I would recommend all of the above boulder problems, however. I could not find a single bad line between them. That's not to say the entirety of St. Bees offers superb climbing, though. There are thousands of boulders strewn along this stretch of coastline, some chossy, some tiny, some hit twice a day by the tide, some grim and slimy, some providing a home to the tiny creatures of the sea. Even established areas can be hard to reach and not worth it (in my view) but this is down to your personal preference. We spent hours walking (and attempting to walk) to certain areas and find certain boulder problems but we eventually had to call it quits and stick to what we could reach relatively easily. That's not to say any of it is easy to reach. It's not like getting to Trackside at Curbar. But there are some areas (Apiary Wall and Fisherman's Steps) that are far easier to find than others. Maybe you can put that down to my map and route reading ability. But paths are hidden and some non-existent. Add to that the constantly changing coastline, with landslides and rockfalls, as well as the powerful ocean changing the configuration of the boulder field at whim. All I can add is go with exploration and adventure in mind and you'll have a grand old time. I did.
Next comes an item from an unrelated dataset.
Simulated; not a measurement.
{"material": "amorphous Si₇₆La₂₄ oxynitride with 66% N", "family": "silicate glasses and oxynitrides", "design": {"base": "Si", "second": "La", "second_percent": 24, "third": null, "third_percent": 0, "fourth": null, "fourth_percent": 0, "nitrogen": 66}, "nominal_atomic_percent": {"La": 9.94, "N": 38.65, "O": 19.91, "Si": 31.49}, "method": "One cell of this glass, which learned potentials quenched from the melt and DFT then relaxed. One cell's values scatter about the glass's. Springs kept the hot anions from pairing. So fast a quench leaves more disorder than a real glass has, and the composition may really crystallise or unmix. VASP then calculated the cells in r²SCAN+rVV10 at one k-point, without spin. A cell counts as relaxed if no force is over 0.15 eV/Å. A learned potential proposes how the ions follow a strain or a field, and directions in which it slides are pinned. That can leave one cell's modulus a fifth too high. The moduli are Voigt's averages, an upper bound. Neighbours are counted within 1.32 times the cation's usual distance to its three nearest anions, and their means are over the cations. The mean bond length averages each kind of bond's median. The formation energy is from the elements' crystals and molecules, whose runs had their own cutoff and k-meshes, with no correction. The electrons' responses are plain r²SCAN's. The spectrum is of independent electrons on a finer mesh, with the empty bands raised by HSE06's shift. Tauc's line is fitted where α is 30,000 to 200,000 per cm, and no gap is given where it ends well below the cells' lowest transitions. The index is at 633 nm, from ε∞ in a finite field, with that spectrum's dispersion.", "check_against_measurements": {"summary": "Against measurements on dense films and bulk glasses of oxides and oxynitrides, this method's mean error, and its root-mean-square error in a change, were: density 1% low and 5% (45 cases); Young's modulus 18% low and 21% (29 cases); index 1% high and 3% (34 cases); dielectric constant κ 3% low and 37% (76 cases); Tauc gap 13% low and 23% (31 cases, and 1 with no value). Over amorphous materials of all sorts, they were 1% high and 2% for 50 bond lengths, and 1% high and 13% for 53 coordination numbers. No formation energy or thermal conductivity was compared.", "properties": {"density": {"bar": "met", "least_change_taken_as_resolved": "12%"}, "Young's modulus": {"bar": "missed, with an error in a change of 21% (23% among films), against a bar of 11% and 64% for predicting no change", "least_change_taken_as_resolved": "26%"}, "refractive index": {"bar": "missed, with an error in a change of 4.1% among films, against a bar of 3.5% and 19% for predicting no change", "least_change_taken_as_resolved": "7%"}, "dielectric constant κ": {"bar": "missed, with an error in a change of 37% (45% among films), against a bar of 15% and 90% for predicting no change", "least_change_taken_as_resolved": "45%"}, "Tauc gap": {"bar": "missed, with an error in a change of 23%, against a bar of 9% and 39% for predicting no change", "least_change_taken_as_resolved": "26%"}, "mean bond length": {"bar": "missed, with an error in a change of 2.7% among films, against a bar of 2% and 22% for predicting no change", "least_change_taken_as_resolved": "4%"}, "mean coordination number": {"bar": "missed, with an error in a change of 13% (15% among films), against a bar of 10% and 69% for predicting no change", "least_change_taken_as_resolved": "17%"}}}, "atoms_in_the_cell": {"La": 10, "N": 38, "O": 20, "Si": 31}, "density_g_per_cm3": 4.034, "youngs_modulus_gpa": 145.811, "mean_coordination": 4.732, "mean_bond_length_angstrom": 2.028, "formation_energy_ev_per_atom": -1.933, "static_dielectric_constant": 12.965, "refractive_index": 2.02, "tauc_gap_ev": 4.272, "bulk_modulus_gpa": 113.564, "shear_modulus_gpa": 56.691, "electronic_dielectric_constant": 3.956, "hse06_gap_between_levels_at_gamma_ev": 4.01, "failures": [], "structure_from_the_learned_potential": {"cubic_cell_side_angstrom": 10.867, "positions_angstrom": {"La": [[1.251, 9.593, 7.487], [3.252, 8.097, 1.582], [1.794, 5.173, 10.392], [10.675, 2.665, 7.701], [9.768, 3.978, 3.845], [9.67, 7.983, 4.923], [3.38, 1.526, 5.892], [9.612, 9.685, 0.213], [5.438, 4.972, 1.174], [6.312, 2.486, 3.32]], "N": [[1.033, 2.789, 9.882], [2.637, 8.225, 3.869], [7.525, 8.836, 6.542], [3.03, 8.21, 6.659], [6.875, 0.738, 2.032], [9.539, 7.882, 2.008], [2.829, 0.797, 10.563], [10.297, 7.372, 10.264], [7.21, 6.246, 6.059], [10.048, 2.837, 1.204], [3.334, 9.289, 9.113], [7.584, 0.418, 7.909], [9.759, 4.924, 6.053], [4.971, 4.119, 6.414], [7.516, 3.449, 5.297], [8.079, 6.666, 8.596], [5.307, 7.921, 4.998], [1.816, 2.098, 2.23], [5.084, 10.026, 6.934], [10.253, 1.558, 3.768], [2.394, 10.216, 2.163], [9.346, 9.359, 8.721], [1.804, 1.184, 7.771], [3.754, 3.001, 8.881], [10.418, 7.466, 7.313], [6.237, 10.637, 4.509], [7.601, 4.023, 7.738], [5.925, 5.107, 9.619], [1.315, 4.15, 3.958], [3.952, 3.235, 3.907], [0.297, 0.638, 0.886], [5.439, 7.533, 8.18], [5.052, 0.717, 9.179], [9.827, 10.534, 6.158], [7.048, 9.143, 1.921], [3.424, 5.853, 4.987], [9.492, 1.494, 9.578], [5.79, 5.31, 3.77]], "O": [[0.288, 9.757, 3.994], [8.765, 10.144, 3.715], [2.321, 10.721, 5.039], [7.676, 7.26, 3.702], [10.062, 5.338, 1.393], [7.443, 10.733, 10.494], [2.943, 4.551, 1.638], [7.123, 6.564, 1.138], [6.836, 2.381, 9.625], [8.572, 4.474, 10.266], [4.004, 6.58, 10.634], [0.429, 4.962, 8.262], [1.04, 6.167, 5.798], [5.728, 1.766, 6.795], [5.035, 2.716, 0.541], [3.496, 5.606, 8.38], [7.836, 3.959, 2.036], [1.256, 6.927, 1.173], [4.931, 10.008, 0.44], [2.363, 3.936, 6.569]], "Si": [[7.014, 7.35, 7.403], [4.814, 6.287, 9.218], [10.489, 6.911, 1.006], [3.7, 4.189, 7.587], [5.176, 2.348, 9.859], [7.525, 5.076, 9.135], [6.456, 10.417, 0.911], [10.842, 5.881, 7.01], [7.873, 1.123, 9.443], [4.0, 10.531, 9.995], [1.976, 9.77, 3.765], [0.103, 1.763, 2.249], [10.018, 0.048, 4.497], [8.991, 4.17, 0.922], [4.196, 8.716, 7.76], [6.455, 3.238, 6.656], [10.641, 1.975, 10.695], [7.215, 10.374, 3.188], [4.577, 4.65, 4.727], [2.54, 3.538, 2.877], [8.624, 10.036, 7.321], [5.895, 0.409, 7.735], [1.993, 5.005, 5.227], [8.109, 4.79, 6.278], [2.353, 1.87, 9.232], [9.543, 7.643, 8.778], [7.845, 7.625, 2.059], [6.4, 6.639, 4.581], [3.532, 7.596, 5.165], [6.036, 9.402, 5.611], [2.05, 0.689, 1.224]]}}, "structure_relaxed_by_dft": {"cubic_cell_side_angstrom": 10.86, "positions_angstrom": {"La": [[1.238, 9.582, 7.468], [3.274, 8.069, 1.594], [1.774, 5.187, 10.379], [10.618, 2.674, 7.699], [9.758, 3.972, 3.849], [9.663, 7.947, 4.906], [3.347, 1.572, 5.917], [9.579, 9.7, 0.233], [5.429, 4.953, 1.188], [6.305, 2.465, 3.348]], "N": [[1.011, 2.801, 9.897], [2.654, 8.237, 3.871], [7.534, 8.824, 6.55], [3.026, 8.2, 6.657], [6.885, 0.745, 2.029], [9.538, 7.869, 2.008], [2.809, 0.797, 10.54], [10.347, 7.351, 10.246], [7.249, 6.247, 6.052], [10.022, 2.827, 1.232], [3.332, 9.283, 9.099], [7.583, 0.425, 7.893], [9.774, 4.889, 6.069], [4.962, 4.112, 6.415], [7.523, 3.445, 5.297], [8.072, 6.653, 8.615], [5.316, 7.908, 5.008], [1.825, 2.087, 2.236], [5.088, 10.01, 6.926], [10.263, 1.561, 3.804], [2.413, 10.2, 2.15], [9.337, 9.344, 8.731], [1.743, 1.2, 7.765], [3.722, 2.996, 8.854], [10.385, 7.458, 7.295], [6.276, 10.618, 4.509], [7.605, 4.007, 7.739], [5.907, 5.073, 9.609], [1.31, 4.147, 3.94], [3.949, 3.241, 3.906], [0.294, 0.632, 0.904], [5.445, 7.519, 8.178], [5.034, 0.731, 9.151], [9.831, 10.509, 6.167], [7.073, 9.151, 1.894], [3.416, 5.856, 4.979], [9.477, 1.484, 9.596], [5.791, 5.312, 3.772]], "O": [[0.313, 9.743, 4.014], [8.793, 10.134, 3.695], [2.346, 10.758, 5.008], [7.67, 7.271, 3.689], [10.068, 5.331, 1.384], [7.415, 10.718, 10.464], [2.938, 4.549, 1.63], [7.112, 6.559, 1.132], [6.818, 2.379, 9.621], [8.563, 4.454, 10.271], [4.007, 6.566, 10.633], [0.453, 4.978, 8.253], [1.01, 6.194, 5.75], [5.73, 1.76, 6.759], [5.002, 2.717, 0.535], [3.492, 5.622, 8.367], [7.813, 3.968, 2.047], [1.264, 6.918, 1.211], [4.92, 10.012, 0.435], [2.344, 3.965, 6.554]], "Si": [[7.024, 7.342, 7.408], [4.818, 6.277, 9.214], [10.493, 6.907, 1.003], [3.685, 4.201, 7.58], [5.153, 2.362, 9.839], [7.515, 5.059, 9.139], [6.447, 10.422, 0.904], [10.843, 5.882, 6.997], [7.858, 1.124, 9.432], [3.989, 10.534, 9.978], [1.996, 9.775, 3.753], [0.108, 1.76, 2.271], [10.031, 0.04, 4.512], [8.981, 4.165, 0.939], [4.198, 8.704, 7.753], [6.451, 3.239, 6.649], [10.622, 1.971, 10.711], [7.239, 10.368, 3.177], [4.572, 4.651, 4.725], [2.541, 3.531, 2.871], [8.623, 10.023, 7.326], [5.89, 0.409, 7.718], [1.977, 5.022, 5.203], [8.122, 4.782, 6.285], [2.316, 1.884, 9.227], [9.542, 7.63, 8.787], [7.845, 7.624, 2.046], [6.411, 6.636, 4.589], [3.535, 7.593, 5.161], [6.052, 9.387, 5.611], [2.054, 0.683, 1.221]]}}, "run_times": ["melt and quench on the learned potential PET-MAD-S 1.6 (with VASP's single points, to correct its pressure), 6 runs (99 to 104 atoms): 3,523 to 9,065 s each on 4 vCPUs (AMD EPYC, Intel Xeon).", "r²SCAN+rVV10 relaxation in VASP, 6 runs (99 to 104 atoms): 258 to 1,079 s each on 16 vCPUs (AMD EPYC, Intel Xeon).", "r²SCAN response to a field in VASP, 4 runs (99 to 101 atoms): 1,915 to 2,732 s each on 16 vCPUs (AMD EPYC).", "r²SCAN+rVV10 force constants in VASP, 4 runs (99 to 101 atoms): 719 to 1,034 s each on 16 vCPUs (AMD EPYC).", "r²SCAN+rVV10 elastic constants in VASP, 6 runs (99 to 104 atoms): 800 to 1,366 s each on 16 vCPUs (AMD EPYC, Intel Xeon).", "HSE06 levels in VASP, 4 runs (99 to 101 atoms): 146 to 227 s each on 16 vCPUs (AMD EPYC, Intel Xeon).", "r²SCAN optical spectrum in VASP, 4 runs (99 to 101 atoms): 506 to 1,023 s each on 16 vCPUs (AMD EPYC, Intel Xeon)."]}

If you are planning a trip, here's a few hints and tips:

Where to stay

We stayed at the Seacote caravan park in St. Bees. A tent bigger than one man will cost £18 a night, but the facilities are excellent. From here you can drive to Sandwith (pronounced Sanith, in case you're interested) within 10 minutes by car. Or you can walk to the different bouldering areas.


The Seacote Caravan Park, St Bees, Cumbria

Where to park

Tarn Flatt Hall farm in Sandwith has kindly given access to a small parking area not too far from the bouldering - saving an additional 30-40 minute walk in. Make sure you pay £2! The box is just inside the main gate, next to the front door. 

Access to the crag

As described above, it's not for the faint hearted. I would not take children or dogs. Saying that, we saw more than one person at Apiary with a four-legged friend. Also, please take heed of the bird restrictions. Full details can be found on the Fell and Rock Climbing Club website. I won't go into detail, you can read approaches and access in the guide book.

Guide book

There is a brilliant, free guide to the St. Bees Head bouldering on the LakesBloc website. The website also has loads of other useful info.